Globalization: Concept, Causes, and Effects

Globalization is the extension of economic relations between different countries, ultimately creating a world economy where each participating economy depends on the others.

Causes of Globalization

  • Reduction of barriers to free trade, leading to increased trade in goods and services.
  • Advances in transportation and the revolution in new technologies, especially communications, computing, and the Internet.
  • The incorporation of former communist bloc countries and South America and Asia into the international market.
  • The increasing economic power of large multinational companies.
  • The role of international organizations that promote free trade.

Effects of Globalization

The effects provoked by globalization can be positive or negative:

Positive Effects:

  • Facilitated economic growth in many countries by promoting trade and offshoring, providing access to new technologies, knowledge, and manufacturing methods.
  • Enables the rapid expansion of knowledge and scientific discoveries in all fields.
  • Consumers have access to products and services they never would have in isolation. Increased variety of products, improved quality, and lower prices.
  • Companies have increased opportunities to produce and sell their products in a global market, consequently increasing their profits.

Negative Effects:

  • Intensified differences between rich and poor, as some are excluded from international trade. Barriers for agricultural products remain an obstacle to incorporation.
  • Increased power of multinational corporations dealing with small companies, making it increasingly difficult for them to compete.
  • Loss of power of individual states in favor of economic blocs.
  • The contagion effect of crises spreads quickly from one country to another, becoming a global problem rather than a local one.

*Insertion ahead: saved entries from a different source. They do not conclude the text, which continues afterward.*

[r2SCAN meta-GGA] zinc-blende CdS, Sn on the S site (Sn_S): distance between Sn and its nearest neighbor S in the +4 charge state = 2.60 Å, Sn off-site displacement, q = +4 = 1.99 Å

PBEsol predicts that the (100) surface plane of B27 titanium monosilicide (6.5 Å film) (remark: doubtful) has a N(E) within ~0.2 eV of EF of 0.562 states/eV per atom.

DFT results

According to PBEsol, V3B4 (Immm) has a lattice constant a of 2.965 Å, a lattice constant b of 3.016 Å, a lattice constant c of 13.14 Å, a density of 5.541 g/cm³, a mean distance to the nearest neighbour of 1.949 Å and a shortest distance between two atoms of 1.725 Å. In the lab, it shows a = 2.982, b = 3.06, c = 13.225 Å (295 K, diffraction, on the paper's own axes) and a density of 5.43 g/cm³ (orthorhombic, theoretical density).
According to HSE06@PBE, the (010) surface of BaSeS (Cc) (4.9 Å film) has an electron affinity of 3.18 eV.
According to r2SCAN, B2 ScRu (Pm-3m) has a Poisson's ratio (Hill average) of 0.333, a longitudinal speed of sound in a polycrystal of 5.521 km/s, a transverse speed of sound in a polycrystal of 2.761 km/s and an elastic Debye temperature of 363.8 K.
At the RPBE level, the (001) PtGe2 surface (Pnnm) (11.7 Å film) shows a work function of 4.29 eV.
At the PBE level, the (11-20) HfWN2 surface (P-6m2) (4.4 Å film) shows a mean distance to the nearest neighbour of 2.103 Å, a distance between the film's outermost nuclei of 2.980 Å and a shortest distance between two atoms of 2.031 Å.
According to r2SCAN, Al2B3N5 (R3m) has a lattice constant a of 2.789 Å and a lattice constant c of 34.22 Å.
According to LDA, phosphorus replacing selenium (P_Se) (6-fold site) in Bi3Se4 (R-3m) (25% P) has a density of states within about 0.4 eV of the Fermi level of 0.046 states/eV per atom.
According to PBEsol, In6Ga6AsP2Sb9 (P1) has an energy of mixing from In2Ga2AsSb3 and In2Ga2PSb3 in the Cm structure of 0.093 meV/atom.
At the PBE level, the (11-20) ScAlO3 surface (R-3) (5.1 Å film) shows a computed smallest direct gap of 3.373 eV.
According to PET-OMAD-S+D3(BJ) (machine-learned potential), the (11-20) ordered Zn0.5Hg0.5Te surface (R3m) (9.0 Å film) has a surface energy of 0.43 J/m².
At the SevenNet-0 (machine-learned potential) level, a neutral indium-on-aluminum antisite (In_Al) in In2ScAlO6 (P-6m2) (40-atom cell, from the pure elements) shows a defect formation energy of 3.64 eV.
According to LDA, a nanosheet of CuGaSTe (Pm) (1 layer) has a density of states within about 0.2 eV of the Fermi level of 0.431 states/eV per atom.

DFT results

Compound	Space group	System	Functional	Remark	Result	experiment
Na2PdH4	I4/mmm	point defect Fe_Pd, on 1 of 4 sublattice sites	HSE06	-	computed width of the largest electronic gap close to EF 2.069 eV; computed energy gap between occupied and unoccupied states 2.069 eV; total spin magnetic moment of the cell 2 μ_B; highest spin magnetic moment among all atomic sites 2.093 μ_B	-
PdNi2Sn4	R-3m	-	HISS	-	density of electronic states g(E) within roughly 0.2 eV on either side of the Fermi level 0.261 states/eV per atom	-
BaMgS2O8	R-3	vanadium replacing S, with 16.7% vanadium	r²SCAN	-	unit-cell edge length a 4.958 Å; c lattice constant 21.96 Å; avg. dopant–NN distance (4 neighbors) 1.709 Å; volumetric strain based on volume per atom 1.918 %	-
GeS2	Fdd2	-	r²SCAN	-	unit-cell edge length a 11.19 Å; cell length b 22.71 Å; c lattice constant 7.921 Å	a = 11.66, b = 22.34, c = 6.86 Å (diffraction, on the paper's own axes)
Ti3AuC	Pm-3m	neutral Au interstitial, 40-atom cell, from the pure elements	HSE06	doubtful: it includes the strain energy of another functional's geometry	defect formation enthalpy ΔHf 4.29 eV	-
YbBr2	Pnnm	(010) surface, 10.2 Å film	GGA-PBEsol	4f levels left out	electron affinity 2.93 eV	-
AgAl(001)	Pmmn	9.4-Å-thick slab	r²SCAN	-	surface formation energy 1.44 J/m^2	-
CrAs2(010)	Cmc2_1	5.7-Å-thick slab	MS-B86bl	-	highest spin magnetic moment among all atomic sites 3.186 μ_B	-
W3GeSi5	Fmm2	As substituting for Si (next to 1 Ge, 4 Si and 5 W), 1 in 15	MACE-MPA-0 (machine-learned potential)	-	ΔE_sub 1.31 eV	-
Zn4STe3	I-42m	-	PBEsol+D3	-	hole effective mass mh* harmonically averaged over directions 0.223 m_0	-
Sc2W2C3(001)	C2/m	10.3-Å-thick slab	HSE12	doubtful: it includes the strain energy of another functional's geometry	surface formation energy 2.48 J/m^2	-
Ca2MgRh2(100)	P4/mbm	10.4-Å-thick slab	TM	-	work function 3.04 eV	-
Ba4Ag3Cu	Pmm2	neutral C interstitial, 32-atom cell	BEEF-vdW	-	density of electronic states g(E) within roughly 0.4 eV on either side of the Fermi level 0.733 states/eV per atom	-
HfZr2Rh2NiAl3	Amm2	-	r2SCAN+rVV10	-	computed Eg 0.00 eV	-
AuCu2Zn	P4/mmm	-	r²SCAN	-	density of electronic states g(E) within roughly 0.4 eV on either side of the Fermi level 0.293 states/eV per atom	-
Hf2TaS3Se3	-	sheet	GGA-PBEsol	-	density of electronic states g(E) within roughly 0.4 eV on either side of the Fermi level 0.364 states/eV per atom	-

Internal and External Company Growth

Internal Growth

Internal growth is based on productive investments within the company, increasing its production capacity.

Forms of Internal Growth:

  • Market Penetration: Increasing the company’s market share with existing products.
  • Market Development: Introducing the company’s current products into new markets.
  • Product Development: Offering new products in existing markets.
  • Diversification:
    • Horizontal (growth through the creation of improved, new, or different products).
    • Vertical Integration (expanding the range of complementary products to the principal sector).
    • International Diversification (applying previous forms in other countries).

External Growth

External growth is carried out through absorption, merger, participation, and cooperation with existing companies.

Forms of External Growth:

  • Mergers: A process of concentration of companies regulated by law.
  • Takeovers: A company buys the assets of another and integrates them.
  • Participation in Society: Acquiring a group of shares to achieve control of the investee.
  • Cooperation and Joint Ventures: Intended to remove competition; agreements can be reached in concentrated markets that function as if they were the same financial group.
  • Franchises: A commercial arrangement arising in two ways: the franchisor, which owns the business idea in a specific economic activity, and the franchisee, which gets the concession to use the business idea.